Work to be completed: Only the lines from the one with "A: The calculated widest" to the end of the material should be reproduced, exactly and in full, both ends included.

═════ Data records

Q: What does HSE06 give for the (11-20) surface of Al5As4Sb (R3m) (4.1 Å film)?
A: The electron affinity is 3.52 eV.

Q: What does r²SCAN give for a neutral Li interstitial in SiO2 (P6322) (36-atom cell) (remark: doubtful)?
A: The net spin moment of the cell is 0.333 μB and the largest spin moment on one atom is 0.018 μB.

Task: estimate the r²SCAN result for a potassium iodide(110) slab (Pm3̄m) (thickness t = 15.4 Å) (remark: doubtful: it includes the strain energy of another functional's geometry).
Answer: surface energy 0.16 J/m2
Measurements on KI (Fm-3m) find a surface energy of 0.139 J/m² ((001) face, extrapolated to 0 K, cleavage or contact angle).

Task: estimate the r²SCAN result for beta-MgCl2 (P-3m1) (remark: doubtful: it includes the strain energy of another functional's geometry).
Answer: formation energy -2.15 eV/atom
In experiments on MgCl2 (R-3m), the formation enthalpy is -640 kJ/mol (298 K, thermochemical tables).

Q: What does HSE06 give for a two-dimensional crystal of magnesium metatitanate?
A: The calculated band gap is 5.10 eV.

Task: estimate the BLYP+D3 result for Sn substituting for Sb in a sheet of BiSbSeTe2 (1 in 4) (remark: doubtful).
Answer: net spin moment of the cell 0.295 μB and largest spin moment on one atom 0.048 μB

Q: What does PBEsol give for a C49 titanium disilicide(001) slab (thickness t = 7.1 Å)?
A: The mean distance to the nearest neighbour is 2.453 Å, the distance between the film's outermost nuclei is 5.529 Å and the shortest distance between two atoms is 2.368 Å.

Q: What does PBEsol give for a neutral N vacancy (V_{N}) (next to 6 Ti) in Hf₂Ti₂CN₃ (R3̄m) (32-atom supercell, referenced to the pure elements) (remark: doubtful: it includes the strain energy of another functional's geometry)?
A: The formation energy is 3.13 eV.

Task: estimate the MACE-MPA-0 (machine-learned potential) result for a neutral Ge antisite on the Sn site (Ge_{Sn}) in ordered Sn₀.₂₅Ge₀.₁₂₅Si₀.₆₂₅ (Cmm2) (32-atom supercell, referenced to the pure elements).
Answer: formation energy -0.23 eV

Q: What does PBEsol give for RbNaS₃ (Cmc2₁)?
A: The static dielectric constant is 7.5.

Q: What does HSE06@PBE give for a wurtzite boron nitride(101̄0) slab (thickness t = 6.6 Å)?
A: The calculated band gap is 5.46 eV.
When bulk BN (hexagonal, P63/mmc) is measured, the band gap is 6.0 eV.

Task: estimate the PBEsol result for neutral F in an interstitial position (Fᵢ) in vanadium dioxide (Pnma) (supercell of 24 atoms).
Answer: largest shift of a host atom 0.953 Å

Task: estimate the r²SCAN result for a Ni dopant on a Ga site (Ni_{Ga}) in CdZnGa₄O₈ (F4̄3m) (on 1 of 8 sublattice sites).
Answer: net spin moment of the cell 1 μB and largest spin moment on one atom 0.913 μB

Q: What does LDA give for a Zr dopant on a Nb site (Zr_{Nb}) in NbCo₂Ni (P4/mmm) (x_Zr = 25%)?
A: The density of states within about 0.4 eV of the Fermi level is 0.903 states/eV per atom, the net spin moment of the cell is 3.574 μB and the largest spin moment on one atom is 0.435 μB.

Q: What does SevenNet-0+D3(BJ) (machine-learned potential) give for MgGeBr₆ (R3)?
A: The lowest optical phonon at the zone centre (negative if imaginary) is 51.43 cm⁻¹.

Task: estimate the PBE result for a neutral O vacancy (V_{O}) (next to 1 Ga and 2 Si) in Ga₂Al₂SiO₈ (C2/m) (26-atom supercell, referenced to the pure elements) (remark: doubtful: it includes the strain energy of another functional's geometry).
Answer: formation energy 4.37 eV

Task: estimate the PBE result for Al₄P₃N (P4̄3m).
Answer: volume 17.9 Å³/atom

Q: What does r²SCAN give for a Si₅CGe₄(100) slab (Imm2) (thickness t = 3.7 Å)?
A: The calculated smallest direct gap is 1.168 eV.

Task: estimate the r²SCAN result for Sb substituting for Si (next to 4 Si) in SiGe (P-3m1) (1 in 16).
Answer: lattice constant a 3.942 Å, lattice constant c 12.94 Å, mean distance from the doped site to its 4 nearest neighbours 2.592 Å and change in volume per atom 1.980 %

Task: estimate the PBE+D3(BJ) result for W₂HfSnS₈ (Pmm2).
Answer: mean distance from Hf to its 6 nearest neighbours 2.549 Å

Q: What does PBEsol give for a neutral Ru vacancy (V_{Ru}) in RuCo₃Si₄ (R3) (supercell of 32 atoms) (remark: doubtful)?
A: The density of states within about 0.4 eV of the Fermi level is 0.472 states/eV per atom and the spin polarisation near the Fermi level is -8.75 %.

Q: What does LDA give for a neutral Zn vacancy (V_{Zn}) in zinc-blende ZnS (F4̄3m) (supercell of 32 atoms) (remark: doubtful: the moment doesn't fit the electron count, so bands are partly filled on this k-mesh)?
A: The net spin moment of the cell is 0.834 μB and the largest spin moment on one atom is 0.129 μB.

Task: estimate the PBEsol result for Al4P3As (R3m).
Answer: formation energy -0.53 eV/atom

Q: What does PBEsol give for a rock-salt hafnium mononitride(001) slab (thickness t = 13.5 Å)?
A: The density of states within about 0.2 eV of the Fermi level is 0.274 states/eV per atom.

Q: What does r²SCAN give for a neutral C interstitial in TaHf5CN5 (P3m1) (36-atom cell, from the pure elements) (remark: doubtful)?
A: The formation energy is 3.37 eV.

Q: What does PBEsol give for the (100) surface of IrSbTe (Pca21) (12.8 Å film)?
A: The electron affinity is 4.68 eV.

Task: estimate the PBEsol result for a SrCaCu₂Sb₂(112̄0) slab (P3̄m1) (thickness t = 4.5 Å).
Answer: ionization energy 4.01 eV

Q: What does BLYP give for a neutral F vacancy (next to 1 Na and 1 Zr) in Na3ZrF8 (Cmcm) (24-atom cell)?
A: The calculated widest gap near the Fermi level is 4.777 eV and the calculated gap between filled and empty levels is 0.142 eV.

Task: estimate the r²SCAN result for ZrTi₂GeO₈ (Pm).
Answer: lattice constant a 5.993 Å, lattice constant b 3.782 Å and lattice constant c 9.088 Å

Task: estimate the GW (G0W0@PBE) result for NaLiZrMoO₆ (R3).
Answer: calculated band gap 3.88 eV

Task: estimate the LDA result for a two-dimensional crystal of GeCr₂SiSe₆ (remark: doubtful).
Answer: ionization energy 5.82 eV

Q: What does PBEsol give for neutral B in an interstitial position (Bᵢ) in WGeSi (I4mm) (supercell of 27 atoms)?
A: The density of states within about 0.4 eV of the Fermi level is 0.232 states/eV per atom.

══════════

Solution:
A: The calculated widest gap near the Fermi level is 4.777 eV and the calculated gap between filled and empty levels is 0.142 eV.

Task: estimate the r²SCAN result for ZrTi₂GeO₈ (Pm).
Answer: lattice constant a 5.993 Å, lattice constant b 3.782 Å and lattice constant c 9.088 Å

Task: estimate the GW (G0W0@PBE) result for NaLiZrMoO₆ (R3).
Answer: calculated band gap 3.88 eV

Task: estimate the LDA result for a two-dimensional crystal of GeCr₂SiSe₆ (remark: doubtful).
Answer: ionization energy 5.82 eV

Q: What does PBEsol give for neutral B in an interstitial position (Bᵢ) in WGeSi (I4mm) (supercell of 27 atoms)?
A: The density of states within about 0.4 eV of the Fermi level is 0.232 states/eV per atom.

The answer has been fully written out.